CNET News.com's Charles Cooper, who spent vacation time perusing posts about Jewish cabals and minority scams, found little holiday spirit within.

Charles Cooper Former Executive Editor / News
Charles Cooper was an executive editor at CNET News. He has covered technology and business for more than 25 years, working at CBSNews.com, the Associated Press, Computer & Software News, Computer Shopper, PC Week, and ZDNet.
Charles Cooper
3 min read
So what did I do over my winter vacation? Well, if you must know, I learned the following by poring over Internet bulletin boards: • A Jewish cabal secretly manipulates the world and is responsible for the last 100 years' worth of wars.

• Minorities--pick the shade of your choosing--are lazy, stupid, and otherwise entirely useless.

• Rat liberals are simply fink traitors in drag.

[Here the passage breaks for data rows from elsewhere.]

First-principles data

[DFT (r2SCAN)] cubic Pd2CuSn (space group Fm-3m, #225): Pd 4d orbital occupancy per atom = 9.4, occupied Pd 4d band center relative to the Fermi level = -3.42 eV, Cu 3d orbital occupancy per atom = 9.8, occupied Cu 3d band center relative to the Fermi level = -2.56 eV, Sn 5s orbital occupancy per atom = 1.3, occupied Sn 5s band center relative to the Fermi level = -8.48 eV
[DFT (r2SCAN)] rhombohedral BiZnF6 (space group R-3, #148): Bi 6s orbital occupancy per atom = 1.5, occupied Bi 6s band center relative to the Fermi level = -8.03 eV, Bi 6p orbital occupancy per atom = 0.8, occupied Bi 6p band center relative to the Fermi level = -5.15 eV, Zn 3d orbital occupancy per atom = 9.9, occupied Zn 3d band center relative to the Fermi level = -4.33 eV
[DFT (r2SCAN)] orthorhombic TiCoPtCu (space group Pmmm, #47): Ti 3d orbital occupancy per atom = 2.9, occupied Ti 3d band center relative to the Fermi level = -2.97 eV, Co 3d orbital occupancy per atom = 7.9, occupied Co 3d band center relative to the Fermi level = -1.97 eV, Pt 5d orbital occupancy per atom = 9.0, occupied Pt 5d band center relative to the Fermi level = -4.52 eV
[DFT (r2SCAN)] orthorhombic AmPN3 (space group C2221, #20): N 2p orbital occupancy per atom = 4.1, occupied N 2p band center relative to the Fermi level = -3.46 eV
[r2SCAN+U] hexagonal KMn(CO3)F (space group P-6c2, #188): K 3p orbital occupancy per atom = 6.0, normalized first moment of the occupied K 3p projected density of states about the VBM = -12.12 eV, Mn 3d orbital occupancy per atom = 5.2, normalized first moment of the occupied Mn 3d projected density of states about the VBM = -1.95 eV, C 2p orbital occupancy per atom = 1.4, normalized first moment of the occupied C 2p projected density of states about the VBM = -6.63 eV
[DFT (r2SCAN)] rhombohedral La5Mn2B6 (space group R-3m, #166): B 2p orbital occupancy per atom = 2.4, occupied B 2p band center relative to the Fermi level = -4.16 eV
[DFT (r2SCAN)] Ca2LaAu2 (space group P21/m): La 5d orbital occupancy per atom = 2.6, occupied La 5d band center relative to the Fermi level = -1.87 eV, La 4f orbital occupancy per atom = 0.1, occupied La 4f band center relative to the Fermi level = -2.35 eV, Au 5d orbital occupancy per atom = 9.7, occupied Au 5d band center relative to the Fermi level = -4.97 eV
[r2SCAN+rVV10] monoclinic NH4B11O16(OH)2 (space group C2/c, #15): O 2p orbital occupancy per atom = 4.9, normalized first moment of the occupied O 2p projected density of states about the VBM = -3.10 eV
[r2SCAN+rVV10] rhombohedral SrZr4Se8 (space group R-3m, #166): Zr 4d orbital occupancy per atom = 2.8, Se 4p orbital occupancy per atom = 4.6, occupied Se 4p band center relative to the Fermi level = -3.67 eV
[DFT (r2SCAN)] cubic Mg3TiPt2 (space group Fd-3m, #227): Ti 3d orbital occupancy per atom = 3.0, occupied Ti 3d band center relative to the Fermi level = -2.41 eV, Pt 5d orbital occupancy per atom = 9.2, occupied Pt 5d band center relative to the Fermi level = -3.75 eV
[DFT (r2SCAN)] Li2ZnGeO4 (space group Pmn21): O 2p orbital occupancy per atom = 5.2, normalized first moment of the occupied O 2p projected density of states about the VBM = -1.90 eV
[r2SCAN+rVV10] monoclinic Cs2MoO2S2 (space group C2/c, #15): Cs 5p orbital occupancy per atom = 6.0, normalized first moment of the occupied Cs 5p projected density of states about the VBM = -7.13 eV, Mo 4d orbital occupancy per atom = 4.1, normalized first moment of the occupied Mo 4d projected density of states about the VBM = -3.78 eV, O 2p orbital occupancy per atom = 4.8, normalized first moment of the occupied O 2p projected density of states about the VBM = -3.09 eV
[r2SCAN+U] monoclinic Fe3(PO4)2·4H2O (space group P21/c, #14): Fe 3d orbital occupancy per atom = 6.2, normalized first moment of the occupied Fe 3d projected density of states about the VBM = -3.15 eV, H 1s orbital occupancy per atom = 0.4, normalized first moment of the occupied H 1s projected density of states about the VBM = -8.82 eV, P 3p orbital occupancy per atom = 1.0, normalized first moment of the occupied P 3p projected density of states about the VBM = -6.57 eV
[r2SCAN+rVV10] triclinic CsRbSnTe3 (space group P-1, #2): Cs 5p orbital occupancy per atom = 6.0, normalized first moment of the occupied Cs 5p projected density of states about the VBM = -8.04 eV, Rb 4p orbital occupancy per atom = 6.0, normalized first moment of the occupied Rb 4p projected density of states about the VBM = -10.74 eV, Sn 5s orbital occupancy per atom = 1.3, normalized first moment of the occupied Sn 5s projected density of states about the VBM = -7.55 eV
[r2SCAN+rVV10] cubic Pu3Sb (space group Pm-3m, #221): Pu 6d orbital occupancy per atom = 2.1, occupied Pu 6d band center relative to the Fermi level = -2.42 eV, Pu 5f orbital occupancy per atom = 5.5, occupied Pu 5f band center relative to the Fermi level = -1.17 eV, Sb 5s orbital occupancy per atom = 1.2, occupied Sb 5s band center relative to the Fermi level = -9.98 eV
[DFT (r2SCAN)] orthorhombic Ca3SiP4 (space group Pnma, #62): Si 3p orbital occupancy per atom = 2.6, P 3p orbital occupancy per atom = 4.3, normalized first moment of the occupied P 3p projected density of states about the VBM = -2.39 eV
[r2SCAN+U] Ra2FePaO6 (space group Fm-3m): Fe 3d orbital occupancy per atom = 5.6, normalized first moment of the occupied Fe 3d projected density of states about the VBM = -5.70 eV, Pa 6d orbital occupancy per atom = 1.8, normalized first moment of the occupied Pa 6d projected density of states about the VBM = -3.19 eV, Pa 5f orbital occupancy per atom = 1.6, normalized first moment of the occupied Pa 5f projected density of states about the VBM = -1.86 eV
[DFT (r2SCAN)] orthorhombic La3AuGe3 (space group Imm2, #44): La 5d orbital occupancy per atom = 2.1, occupied La 5d band center relative to the Fermi level = -2.03 eV, La 4f orbital occupancy per atom = 0.1, occupied La 4f band center relative to the Fermi level = -1.62 eV, Au 5d orbital occupancy per atom = 9.5, occupied Au 5d band center relative to the Fermi level = -5.21 eV
[DFT (r2SCAN)] Hf (space group Im-3m): Hf 5d orbital occupancy per atom = 3.1, occupied Hf 5d band center relative to the Fermi level = -1.31 eV
[DFT (r2SCAN)] LaMnCuP2 (space group I-4m2): La 5d orbital occupancy per atom = 2.0, La 4f orbital occupancy per atom = 0.2, occupied La 4f band center relative to the Fermi level = -1.86 eV, Mn 3d orbital occupancy per atom = 5.7, occupied Mn 3d band center relative to the Fermi level = -2.87 eV, Cu 3d orbital occupancy per atom = 9.7
[DFT (r2SCAN)] orthorhombic TaNbMo14 (space group Cmmm, #65): Ta 5d orbital occupancy per atom = 3.9, occupied Ta 5d band center relative to the Fermi level = -2.57 eV, Nb 4d orbital occupancy per atom = 4.1, occupied Nb 4d band center relative to the Fermi level = -2.58 eV, Mo 4d orbital occupancy per atom = 5.2, occupied Mo 4d band center relative to the Fermi level = -2.80 eV
[DFT (r2SCAN)] NaHg2O2Cl (space group P6222): Hg 5d orbital occupancy per atom = 9.7, normalized first moment of the occupied Hg 5d projected density of states about the VBM = -5.36 eV, O 2p orbital occupancy per atom = 5.1, normalized first moment of the occupied O 2p projected density of states about the VBM = -2.14 eV, Cl 3p orbital occupancy per atom = 5.8, normalized first moment of the occupied Cl 3p projected density of states about the VBM = -1.04 eV
[DFT (r2SCAN)] KTlPtF6 (space group P-31c): Pt 5d orbital occupancy per atom = 7.4, normalized first moment of the occupied Pt 5d projected density of states about the VBM = -3.35 eV, F 2p orbital occupancy per atom = 5.6, normalized first moment of the occupied F 2p projected density of states about the VBM = -3.65 eV
[r2SCAN+rVV10] C14H9N3O3 (space group P21): N 2p orbital occupancy per atom = 3.0, normalized first moment of the occupied N 2p projected density of states about the VBM = -4.50 eV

Thugs and dimwits pop up everywhere in society, and it's no surprise to find them polluting the Internet. But either they've found a better way to draw attention, or they're multiplying in numbers. I fear that it may be the latter, though admittedly, it's only my impression.

Still, when I bounced some of the quotes I found off friends, they were mildly amused that I thought this was worthy of note. "C'mon, what did I expect? After all, it's the Internet."

Yes, it is the Internet--and how depressing to realize that we've become numb and accepting--even though nowadays, you should first don flak jacket and helmet before wading into most online forums.

I came across the above-quoted pearls of wisdom on Yahoo Finance, a site that has become a watering hole for cyberbullies and nitwits--who usually turn out to be one and the same--to vent their spleen.

I'm not sure how to explain motivation. Maybe it's the subject matter. When money's involved, people easily lose their cool.

Anyway, the lack of civility is not limited to Yahoo Finance. If you use the Internet regularly, the odds are high that you'll encounter unpleasant points of view. The libertarians among you will protest how this is preferable to any bogus alternative, where Big Brother rigs what you can read and free speech exists in name only.

I suppose that's true. To be fair, anyone who watches too much television or spends too much time at the corner bar is bound to encounter disagreeable blowhards who display appalling ignorance. That's true in spades about the Internet.

Still, I remember a time when Yahoo Finance was a useful tool. Anyone interested in learning about business and stocks could browse the site and pick up valuable pointers. When the Internet craze began in the late 1990s, I benefited enormously from reading posts about the dozens of new companies popping up across Silicon Valley.

Former San Jose Mercury News computer columnist Dan Gillmor was earlier than most of his peers to acknowledge the superior collective wisdom of his audience. And so it was that informed investors eager to trade ideas and challenge convention helped the Yahoo Finance community attain a certain collective wisdom.

That's ancient history.

On the Alcoa boards, one latter-day solon regularly baits liberals by questioning their patriotism, let alone their loyalty to this country. In this, he succeeds with nearly each post. Over at the Goldman Sachs forum, the goose-stepping acolytes of the Third Reich are on parade every day. And that's just for starters. (Sorry, but I'm not going to give these clowns any extra recognition by naming names or providing URL links.)

It would be too cynical to attribute Yahoo's corporate indifference to the fact that, well, page views are page views. Besides, as a card-carrying member of the Fourth Estate, who am I to tut-tut about others when everyone understands that controversy turns pages?

Yahoo and Google, and any other service, can hide behind the fact that their boards are too big to individually monitor and allocate personnel to manually investigate each complaint. That puts the onus on the rest of us to behave like mensches, as we're left to our own devices.

For better--or in this case, increasingly--for worse.